Brodie has been through a lot in the course of his adventures, not least a seemingly perpetual midlife crisis, which he wrestles with at least as often as heavies and thugs. The character’s appeal has always been as something of an audience surrogate, an everyman who finds the regular world quite confusing enough, even without the vast conspiracies and murders that make up his professional life. But now the sabbatical is over, and Brodie is back in Atkinson’s newest novel, “Big Sky.”

Atkinson, one of the most celebrated writers of crime and literary fiction in the UK, has been plenty busy during Jackson Brodie’s absence. Since 2010, she produced two Costa Award-winning novels (“Life After Life” and “A God in Ruins”) and a spy novel (“Transcription”). In interviews around the release of “Big Sky,” she’s allowed that she was worried about “writing herself out” and so gave Brodie a break.

“Big Sky,” unfortunately, proves that Atkinson may have had the right idea. The novel has moments where it’s as gripping as Brodie’s earlier adventures, but in this fifth volume, it’s getting easier to see the similarities to previous installments. Loutish husbands behaving suspiciously, underappreciated wives with hidden depths, a nebbish-y innocent caught up with criminals quite by accident; the characters in the story’s web are a lot like folks we’ve met before. “Big Sky” is a bit like playing Jackson Brodie Mad Libs.

As in other Brodie adventures, Atkinson take this sprawling, seemingly disparate cast and slowly reveals the invisible threads that tie them together.
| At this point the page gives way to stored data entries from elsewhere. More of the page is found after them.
Relaxed structures from a DFT study of interstitial H near the interface of SiO2 on Si0.75Ge0.25(001) strained to Si

They can include metastable forms and reference structures, such as a clean host or a free molecule. Learned potentials proposed many of the starting structures, and made any amorphous part.

A periodic cell (Ge20H7O69Si113, charge +1), relaxed in r2SCAN:
209
Lattice="10.8886 0 0 0 10.8886 0 0.5327 0.1803 30.2467" pbc="T T T"
O 8.323 2.661 0.234
O 2.815 8.172 0.187
Si 1.264 1.248 0.639
Si 4.445 4.043 0.63
Si 1.656 7.08 0.581
Si 3.961 9.296 0.569
Si 7.243 1.492 0.667
Si 7.438 7.342 0.719
Si 9.118 9.079 0.712
Si 9.448 3.743 0.761
Si 2.841 5.385 1.833
Si 2.823 0.017 1.921
Si 8.318 5.49 1.926
Si 5.585 8.177 1.927
Si 0.084 8.193 1.96
Si 0.064 2.594 2.135
Si 5.699 2.688 2.054
Si 8.289 10.822 2.09
Si 4.206 6.759 3.229
Si 4.204 1.36 3.297
Si 1.507 4.054 3.282
Si 9.689 6.779 3.339
Si 1.475 9.542 3.3
Si 7.004 4.113 3.351
Si 6.849 9.525 3.386
Si 9.617 1.276 3.468
Si 2.869 8.156 4.646
Si 2.873 2.736 4.695
Ge 0.142 5.394 4.736
Ge 5.544 5.427 4.721
Si 8.295 8.161 4.702
Si 8.315 2.741 4.773
Ge 0.125 10.809 4.816
Ge 5.501 10.884 4.78
Ge 1.512 1.378 6.127
Ge 6.925 1.39 6.148
Si 4.193 4.064 6.121
Ge 1.529 6.816 6.104
Ge 6.94 6.818 6.126
Si 4.153 9.482 6.125
Si 9.668 4.05 6.156
Si 9.611 9.466 6.16
Si 5.548 2.748 7.54
Si 2.87 5.432 7.53
Si 8.307 5.417 7.518
Si 11.007 8.144 7.524
Si 5.54 8.176 7.526
Si 2.843 10.86 7.529
Si 8.291 10.873 7.538
Si 11.014 2.714 7.554
Si 4.18 1.377 8.853
Si 9.632 1.362 8.901
Si 1.514 4.06 8.878
Si 6.947 4.075 8.884
Si 4.198 6.818 8.897
Si 9.648 6.787 8.866
Si 1.475 9.506 8.875
Si 6.913 9.524 8.879
Si 8.29 8.155 10.223
Si 2.88 2.732 10.275
Si 8.294 2.74 10.295
Ge 5.572 5.433 10.293
Ge 11.005 5.402 10.27
Si 2.845 8.191 10.279
Ge 5.523 10.907 10.267
Ge 10.993 10.855 10.296
Si 9.589 9.473 11.64
Ge 1.526 1.369 11.674
Ge 6.881 1.418 11.697
Si 4.215 4.066 11.688
Si 9.65 4.065 11.695
Ge 1.506 6.79 11.672
Ge 6.97 6.83 11.695
Si 4.159 9.566 11.673
Si 10.929 8.106 13.015
Si 5.55 8.239 13.005
Si 8.216 10.826 12.988
Si 11.033 2.72 13.055
Si 2.907 5.431 13.073
Si 8.331 5.432 13.105
Si 2.854 10.905 13.139
Si 5.533 2.786 13.172
Si 9.592 1.298 14.247
Si 1.413 9.437 14.315
Si 1.546 4.063 14.408
Si 4.258 6.888 14.371
Si 6.871 9.539 14.43
Si 6.969 4.144 14.512
Si 9.637 6.806 14.504
Si 4.177 1.423 14.558
Si 10.89 10.765 15.59
Si 8.37 2.659 15.713
Si 2.799 8.165 15.702
Ge 11.084 5.418 15.827
Si 8.26 8.233 15.808
Si 3.024 2.985 15.948
Ge 5.767 5.763 15.853
Ge 5.569 10.924 15.916
O 1.062 0.921 16.273
Si 10.073 3.626 16.993
Si 4.208 4.614 17.091
Si 1.808 6.588 17.133
Si 3.94 9.622 17.097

This time around, the bad guys are sex traffickers and pedophiles, subject matter not for the faint of heart. To her great credit, Atkinson handles the material in a way that is sensitive but pulls no punches; the horror of the crimes hits you in the gut. The story shows how acts of evil reverberate forward through the generations—it isn’t just the immediate victims of sexual abuse who suffer.
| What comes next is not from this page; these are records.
Relaxed point defects in Cu3Ta7O19 (P63/m)

Each is one defect in a periodic cell, named by the atoms that it adds and removes. Nearby atoms may have rearranged, and its site needn't be the most stable one. Unless it was free, the lattice is the bulk crystal's, which may come from another functional.

One O vacancy (Cu18O113Ta42, charge +2), loosely relaxed in r2SCAN:
173
Lattice="9.3437 5.3946 0 0 10.7892 0 0 0 20.2125" pbc="T T T"
Cu 1.53 2.658 0.015
Cu 4.643 2.711 0.01
Cu 0.033 5.409 0.009
Cu 6.279 5.398 0.015
Cu 1.534 8.134 0.016
Cu 4.683 8.058 0.01
Cu 7.761 8.108 0.034
Cu 3.147 10.795 0.033
Cu 7.778 13.461 0.035
O 0.65 1.48 1.189
O 4.032 4.055 1.16
O 7.738 5.229 1.189
O 1.501 5.272 1.16
O 3.819 6.857 1.156
O 7.152 9.447 1.187
O 0.948 9.483 1.187
O 4.615 10.659 1.18
O 6.93 12.256 1.183
O 3.257 9.047 2.798
O 9.237 9.106 2.804
O 6.196 14.248 2.799
Ta 0.857 1.931 3.149
O 2.217 3.248 3.104
Ta 7.247 5.173 3.145
O 5.416 5.691 3.103
O 1.733 7.256 3.101
O 5.606 8.2 3.099
O 8.816 11.618 3.095
O 4.279 12.608 3.102
Ta 4.25 3.782 3.155
Ta 1.155 5.222 3.152
O 8.082 6.979 3.155
Ta 3.922 7.188 3.153
Ta 7.275 9.008 3.166
Ta 1.241 9.103 3.154
Ta 4.216 10.753 3.167
O 1.967 11.082 3.162
Ta 7.231 12.579 3.162
O 8.609 14.332 3.162
O 3.114 5.393 3.33
O 6.246 10.79 3.269
O 0.673 1.861 5.024
O 4.463 3.812 5.036
O 1.066 5.022 5.034
O 7.394 5.065 5.024
O 3.814 7.353 5.038
O 7.563 9.209 5.013
O 1.268 9.266 5.034
O 4.195 10.418 5.015
O 6.929 12.738 5.011
O 6.227 10.791 6.749
O 3.116 5.396 6.785
O 0.002 10.788 6.849
Ta 0.86 1.795 6.949
Ta 4.235 3.729 6.943
Ta 1.117 5.24 6.94
Ta 7.355 5.239 6.95
Ta 3.988 7.197 6.941
Ta 7.366 9.146 6.948
Ta 4.237 10.615 6.948
Ta 7.073 12.593 6.942
O 2.338 3.125 6.964
O 5.481 5.88 6.974
O 1.527 7.194 6.972
O 7.785 7.207 6.975
O 5.447 8.552 6.987
Ta 1.119 9.126 6.957
O 8.562 11.237 6.987
O 2.361 11.254 6.976
O 4.682 12.585 6.984
O 8.552 13.922 6.976
O 0.01 3.594 7.283
O 6.227 3.607 7.276
O 3.108 8.984 7.283
O 4.073 4.064 8.945
O 1.485 5.227 8.947
O 3.784 6.887 8.949
O 7.188 9.466 8.941
O 4.602 10.623 8.941
O 6.893 12.282 8.94
O 0.685 1.492 8.954
O 7.708 5.24 8.954
O 0.951 9.448 8.957
Cu 1.557 2.695 10.094
Cu 4.683 2.712 10.09
Cu 0.006 5.377 10.086
Ta 3.113 5.395 10.107
Cu 6.23 5.379 10.093
Ta 9.342 5.396 10.115
Cu 1.561 8.096 10.1
Cu 4.658 8.093 10.086
Cu 7.803 8.111 10.085
Cu 3.121 10.762 10.086
Ta 6.23 10.792 10.118
Cu 7.758 13.495 10.083
O 2.434 3.894 11.234
O 4.754 5.548 11.234
O 2.158 6.733 11.238
O 8.392 6.746 11.233
O 5.544 9.288 11.227
O 1.645 10.937 11.232
O 7.874 10.944 11.229
O 5.274 12.136 11.232
O 8.651 14.685 11.231
O 6.229 7.192 12.88
O 3.115 12.584 12.882
O 9.342 12.586 12.88
O 0.781 2.254 13.221
O 4.679 3.592 13.221
O 0.763 4.928 13.216
O 6.992 4.928 13.218
O 3.895 7.647 13.218
O 1.562 8.986 13.223
O 7.794 8.988 13.221
O 3.877 10.319 13.217
O 7.009 13.043 13.221
Ta 2.257 3.586 13.261
Ta 5.11 5.558 13.259
Ta 1.982 7.049 13.262
Ta 8.212 7.052 13.261
Ta 5.37 8.98 13.263
Ta 1.997 10.951 13.26
Ta 8.226 10.954 13.264
Ta 5.096 12.447 13.266
Ta 8.484 14.376 13.261
O 3.113 5.391 13.375
O 6.228 10.786 13.365
O 9.343 16.181 13.368
O 2.455 3.45 15.162
O 5.126 5.797 15.161
O 1.763 6.934 15.164
O 7.994 6.936 15.163
O 5.569 8.844 15.161
O 2.013 11.188 15.163
O 8.243 11.193 15.162
O 4.877 12.329 15.164
O 8.682 14.241 15.163
Ta 2.259 3.581 17.039
O 3.114 5.393 17.008
Ta 5.117 5.562 17.037
Ta 1.979 7.055 17.042
Ta 8.206 7.051 17.042
Ta 5.372 8.979 17.041
O 0 10.787 17.001
O 6.23 10.787 16.981
Ta 2 10.96 17.04
Ta 8.231 10.955 17.042
Ta 5.095 12.446 17.046
Ta 8.489 14.37 17.04
O 0.783 2.246 17.105
O 4.676 3.594 17.097
O 0.766 4.929 17.101
O 6.998 4.932 17.107
O 3.896 7.647 17.098
O 1.559 8.991 17.106
O 7.794 8.988 17.107
O 3.881 10.325 17.113
O 7.01 13.042 17.11
O 0 7.191 17.452
O 6.229 7.193 17.451
O 3.116 12.586 17.454
O 2.404 3.878 19.106
O 4.788 5.534 19.102
O 2.159 6.771 19.104
O 8.385 6.756 19.11
O 5.542 9.284 19.103
O 1.663 10.94 19.113
O 7.885 10.938 19.104
O 5.278 12.142 19.105
O 8.644 14.674 19.112
Ta 3.119 5.395 20.153
Ta 0.005 10.788 20.172
Ta 6.236 10.786 20.183

One Cu vacancy (Cu17O114Ta42, charge -1), loosely relaxed in r2SCAN:
173
Lattice="9.3437 5.3946 0 0 10.7892 0 0 0 20.2125" pbc="T T T"
Ta 3.114 5.395 0.001
Cu 1.447 8.027 0.014
Cu 4.798 8.017 0.029
Cu 7.772 8.082 0.001
Ta 6.113 10.781 0.015
Cu 9.325 10.765 0.032
Cu 7.803 13.475 0
O 0.689 1.512 1.142
O 4.086 4.066 1.135
O 7.715 5.238 1.119
O 3.805 6.883 1.143
O 0.981 9.45 1.139
O 7.215 9.464 1.14
O 6.911 12.28 1.137
O 1.487 5.233 1.151
O 4.666 10.598 1.21
O 0.02 3.599 2.792
O 3.129 8.99 2.789
O 6.244 14.385 2.776
O 2.353 3.146 3.12
Ta 7.372 5.235 3.103
O 5.476 5.853 3.106
O 1.561 7.194 3.125
O 7.799 7.2 3.109
O 5.473 8.524 3.117
Ta 7.373 9.144 3.137
Ta 4.24 10.638 3.141
O 2.366 11.263 3.126
O 8.597 11.255 3.105
O 4.682 12.598 3.11
Ta 7.1 12.59 3.139
O 8.582 13.929 3.104
Ta 0.873 1.811 3.17
Ta 4.269 3.749 3.155
Ta 1.136 5.228 3.172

But again, we’ve been here before. Jackson Brodie’s debut, Atkinson’s stellar “Case Histories” covered similar ground, and with a more intricate, surprising plot. Big Sky is a solid page-turner, but the freshness of Atkinson’s earlier efforts just isn’t there.

In all fairness, a pretty-good Kate Atkinson novel is still better than most people’s great ones. Atkinson’s dry wit crackles on the page as freshly as ever—at one point Brodie muses that living with his teenage son is like “living inside an argument.” Atkinson is masterful at saving out one key detail that changes the context of everything you just read and leaving it until the end of a sentence, a chapter, or the whole novel. “Big Sky” isn’t Atkinson’s finest work, but only because that’s such a high bar.